The above case shows us that the Owners as a plaintiff shall take a scrupulous approach to the question of proving their losses – i.e. collect and document their losses from the very moment of arrest or detention of the vessel. The Owners should engage qualified lawyers at the early stages of the incident as it may influence the success of the entire case.

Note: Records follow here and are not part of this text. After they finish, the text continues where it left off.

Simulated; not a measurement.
{"formula": "Sr6Bi2AsP", "space_group": "P2_1/c", "property": "effective masses", "method": {"name": "r²SCAN+rVV10 without spin–orbit coupling or phonons, as the bare bands' conductivity masses, averaged over each edge's carriers at 300 K", "program": "The DFT code and BoltzTraP2 26.3.1", "known_error": "Without spin–orbit coupling, masses in compounds of Tl, Pb, Bi, Po or At can be far off, and in our tests on two lead chalcogenides were about four times the measured ones or more."}, "notes": ["A carrier's mass is the harmonic mean over directions.", "The distance to the next band is the least at one k-point, among the states within 0.1 eV of the edge.", "Spin–orbit coupling on its heavy atoms can change the masses markedly.", "The remaining notes are on the crystal's structure and ground state.", "Without spin–orbit coupling, the gap in r²SCAN+rVV10 of a compound of Pb, Bi or Po can be far wider than the real one, as it is in PbTe and Bi₂Te₃.", "With spin–orbit coupling a gap in r²SCAN+rVV10 is usually too narrow, so it needn't be nearer the real one than the gap without."], "structure": {"cell": {"a": 7.91, "b": 8.39, "c": 13.8, "beta": 124.96}, "sites": [["Sr", "4e", 0.136, 0.1923, 0.4429], ["Sr", "4e", 0.2541, 0.6968, 0.4422], ["Sr", "4e", 0.3669, 0.0479, 0.2524], ["Bi", "4e", 0.2286, 0.0711, 0.7499], ["As", "2a", 0, 0, 0], ["P", "2d", 0.5, 0, 0.5]], "relaxed_in": "r²SCAN+rVV10", "starting_structure": "a calculated one from the Alexandria database"}, "values": {"electron_mass_mₑ": 0.16, "electron_masses_by_direction_mₑ": {"along b": 0.14, "across that direction": 0.17}, "electron_density_of_states_mass_mₑ": 0.15, "effective_density_of_conduction_states_at_300_K_per_cm3": 1.5e+18, "conduction_bottom_at": "Γ", "distance_to_the_next_conduction_band_eV": 0.48, "hole_mass_mₑ": 1.1, "hole_masses_by_direction_mₑ": {"at 7° from the normal to the ab plane": 0.62, "along b": 1.3, "at 7° from a": 2.4}, "hole_density_of_states_mass_mₑ": 1.1, "effective_density_of_valence_states_at_300_K_per_cm3": 3e+19, "valence_top_at": "Γ", "distance_to_the_next_valence_band_eV": 0.0}, "ground_state": {"method": "r²SCAN+rVV10", "program": "dft", "energy_above_hull_meV_per_atom": 4, "magnetic_order": "none"}, "run_times": {"this_property": ["r²SCAN+rVV10 single point with band energies, 6 runs (20 atoms, 18 k-points): from 12 s (bands at 25 k-points) to 77 s (bands at 256 k-points) on 16 vCPUs (AMD EPYC), summing to 5.0 min.", "BoltzTraP2, band interpolation and Boltzmann transport (20 atoms, 9 bands, 560 irreducible k-points): 12 s on 4 vCPUs (AMD EPYC).", "Together these used 82 vCPU-minutes."]}}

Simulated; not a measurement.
{"formula": "LiTlTcBr6", "space_group": "P-31c", "property": "orbital make-up of the electronic states", "method": {"name": "r²SCAN+rVV10, with Löwdin's projections of the states", "program": "our DFT code", "known_error": "In our tests on 61 crystals, our DFT code and VASP agreed within 0.05 eV on a centre and 1 point on a share nine times in ten, but another choice of orbitals often changes a share by 10 to 60% of itself, and typically moves a centre by 0.1 eV, or by 0.3 for an early metal's d and 0.7 for a metal's p."}, "notes": ["Our DFT code projects the states on free atoms' orbitals, made orthogonal by Löwdin's method, and our own script averages over energy, so counts and shares are approximate.", "A shell's centre is the mean energy of the middle 80% of its filled states, over all its element's atoms, and its marks are the means around their 10% and 90% points. Its count includes its share of the bonds, so a formally empty shell has one too.", "Energies are from the valence-band top, and states are counted down to −12 eV, or −17 for Tl 6s, Tl 6p and Br 4p. A shell may have gaps between its marks, so its centre is a mean and needn't be a level. Weight in a distant band can pull a mark far out, and the centre too.", "The shares of the highest filled and the lowest empty state are means over any states that are degenerate with them. Those within 0.3 eV can differ, since a flatter band nearby can outweigh that state.", "The rest of the states lies in shells that aren't named, such as most elements' outer s, or in no orbital, as between the atoms. Most metals' empty p shells aren't projected on, so their neighbours' counts and shares take in part of that weight.", "These states are calculated without spin–orbit coupling, which would split Br 4p and Tl 6p.", "The remaining notes are on the crystal's structure and ground state.", "Without a U, the gap in r²SCAN+rVV10 of a compound with moments on an open d shell can be several times too narrow.", "r²SCAN+rVV10 can choose the wrong magnetic order, or give one to a crystal that really has none."], "values": {"filled_shells": {"Tl 6s": {"electrons_per_atom": 1.9, "centre_eV": -3.59, "lower_mark_eV": -5.2, "upper_mark_eV": -0.4}, "Tl 6p": {"electrons_per_atom": 0.8, "centre_eV": null, "lower_mark_eV": null, "upper_mark_eV": -1.2}, "Tc 4d": {"electrons_per_atom": 5.3, "centre_eV": -3.05, "lower_mark_eV": -4.2, "upper_mark_eV": -0.7}, "Br 4p": {"electrons_per_atom": 5.4, "centre_eV": -2.17, "lower_mark_eV": -4.1, "upper_mark_eV": -0.8}}, "shares_within_0.3_eV_of_the_valence_band_top_percent": {"Br 4p": 66, "Tl 6s": 20, "Tc 4d": 12, "Tl 6p": 1, "the rest": 1}, "shares_within_0.3_eV_of_the_conduction_band_bottom_percent": {"Tc 4d": 77, "Br 4p": 19, "Tl 6p": 2, "the rest": 2}, "shares_of_the_highest_filled_state_percent": {"Br 4p": 70, "Tl 6s": 29, "the rest": 1}, "shares_of_the_lowest_empty_state_percent": {"Tc 4d": 80, "Br 4p": 14, "Tl 6p": 3, "the rest": 2}}, "structure": {"cell": {"a": 6.786, "c": 13.854}, "sites": [["Li", "2c", "1/3", "2/3", 0.25], ["Tl", "2b", 0, 0, 0], ["Tc", "2d", "2/3", "1/3", 0.25], ["Br", "12i", 0.0189, 0.3791, 0.644]], "relaxed_in": "r²SCAN+rVV10", "starting_structure": "a calculated one from the Alexandria database"}, "ground_state": {"method": "r²SCAN+rVV10", "program": "our DFT code", "energy_above_hull_meV_per_atom": 60, "magnetic_order": "antiferromagnetic"}, "notes_on_the_results": {"notes": ["Part of Tl 6p lies far down, among the s bands, which pull its lower mark down to −14.5 eV, and can pull its centre too, which comes out at −5.00 eV, so neither is given as a value."]}, "run_times": {"this_property": ["Our DFT code, r²SCAN+rVV10 single point with density of states (36 atoms, 36 k-points, 160-point k-mesh for the density of states, spin-polarised): 7.6 min on 16 vCPUs (Intel Xeon)."]}}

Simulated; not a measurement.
{"formula": "Ag3ZnCr8Se16", "space_group": "R3m", "property": "magnetic moments under pressure", "method": {"name": "r²SCAN, from cells of slightly less and more volume with the shape and atoms relaxed, at 0 K", "program": "dft", "known_error": "In our tests of r²SCAN on three strongly magnetic metals, the net moment's fall with pressure was within 12% of the measured one in two of them, but three times too small in YFe₂, and in 29 crystals whose d ln m/d ln V was 1 or more, another meta-GGA found no magnetic order in half, and typically differed by a factor of two in the rest."}, "notes": ["The remaining notes are on the crystal's structure and ground state.", "Without a U, r²SCAN can turn an insulating sulfide or selenide with moments into a metal, as r²SCAN did GaV₄S₈ in our tests, though most such metals had no gap in HSE06 either.", "r²SCAN can give a metal moments that are too large, or that the real one lacks, and can choose the wrong order."], "values": {"log_moment_slope_with_log_volume": 0.58, "hydrostatic_bulk_modulus_GPa": 73.3}, "structure": {"cell": {"a": 7.52, "c": 36.901}, "sites": [["Ag", "3a", 0, 0, 0], ["Ag", "3a", 0, 0, 0.1252], ["Ag", "3a", 0, 0, 0.4991], ["Zn", "3a", 0, 0, 0.6244], ["Cr", "3a", 0, 0, 0.3125], ["Cr", "3a", 0, 0, 0.8125], ["Cr", "9b", 0.1655, 0.8345, 0.896], ["Cr", "9b", 0.1667, 0.8333, 0.3948], ["Se", "3a", 0, 0, 0.1947], ["Se", "3a", 0, 0, 0.4299], ["Se", "3a", 0, 0, 0.6911], ["Se", "3a", 0, 0, 0.931], ["Se", "9b", 0.1485, 0.8515, 0.7678], ["Se", "9b", 0.1543, 0.8457, 0.2692], ["Se", "9b", 0.1843, 0.8157, 0.0225], ["Se", "9b", 0.1844, 0.8156, 0.523]], "relaxed_in": "r²SCAN", "starting_structure": "a guess, made by putting other elements into another crystal's structure, and relaxing or resizing it with learned potentials"}, "ground_state": {"method": "r²SCAN", "program": "dft", "energy_above_hull_meV_per_atom": 2, "magnetic_order": "ferromagnetic"}, "notes_on_the_results": {"notes": ["With 2% less and more volume (steps of 0.02 in ln V), and the shape and atoms relaxed, in the same magnetic order, the pressure changes by +1.54 and −1.40 GPa, which is a bulk modulus of 73.3 GPa. Each 1% of volume changes a by 0.33% and c by 0.34%.", "The integral of the spin density's size, which is 1.07 μB per atom, changes by −1.15% when squeezed and by +1.18% when stretched, so d ln m/d ln V is 0.58. The net moment changes by −0.007 and +0.001 μB per formula unit.", "The remaining notes are on the crystal's structure and ground state.", "The ground state's Fermi level lies about 0.5 eV below a gap of about 0.7 eV, with 3 holes between them for every 28 atoms."]}, "run_times": {"this_property": ["r²SCAN relaxation in a fixed cell, 5 runs (28 atoms, 196 k-points, spin-polarised): from 2.5 min (1 step) to 5.5 min (4 steps) on 16 vCPUs (Intel Xeon), summing to 20 min."]}}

An essential attribute for holding the defendant liable for losses is the presence of cause-and-effect relation between losses and actions / inaction of the defendant which the plaintiff must prove. If the court finds the absence of such connection, the claim will be denied. The following scenario may serve as an example. A vessel called the Ukrainian port for loading. During the loading operations the Harbor Master, on request of a person having a maritime claim related with the carriage of cargo, issued a resolution for detention of the ship (as it turned out later, the detention was wrongful). By virtue of the provisions of Article 81 of the MSC of Ukraine the Harbor Master may detain the vessel until the court renders a decision on the ship arrest, but no more than 3 days. Given that the mentioned person failed to present a court ruling on the ship arrest, the Harbor Master in 3 days cancelled the detention, but at that moment the vessel had not yet completed the loading operations. Though the detention was wrongful, it did not affect the length of the vessel’s staying in port and, therefore, the Owners had no grounds for claiming any losses in this regard. In other words, there is no cause-and-effect relation between the Owners’ losses (expenses) and actions of the above mentioned person.
It should be noted that in such category of the claims not only the Owners but Insurer, who have compensated the Owners’ losses caused by a wrongful arrest / detention of the vessel, may act as a plaintiff.
In summary of the above it shall be stated that the Ukrainian courts are rarely faced with claims for compensation of losses suffered by the Owners in connection with a wrongful arrest or detention of the vessel. However, it does not mean that the Owners should refrain from bringing such claims. Although Ukrainian law has certain gaps in this subject, it still provides the opportunity to compensate losses incurred by the Owners.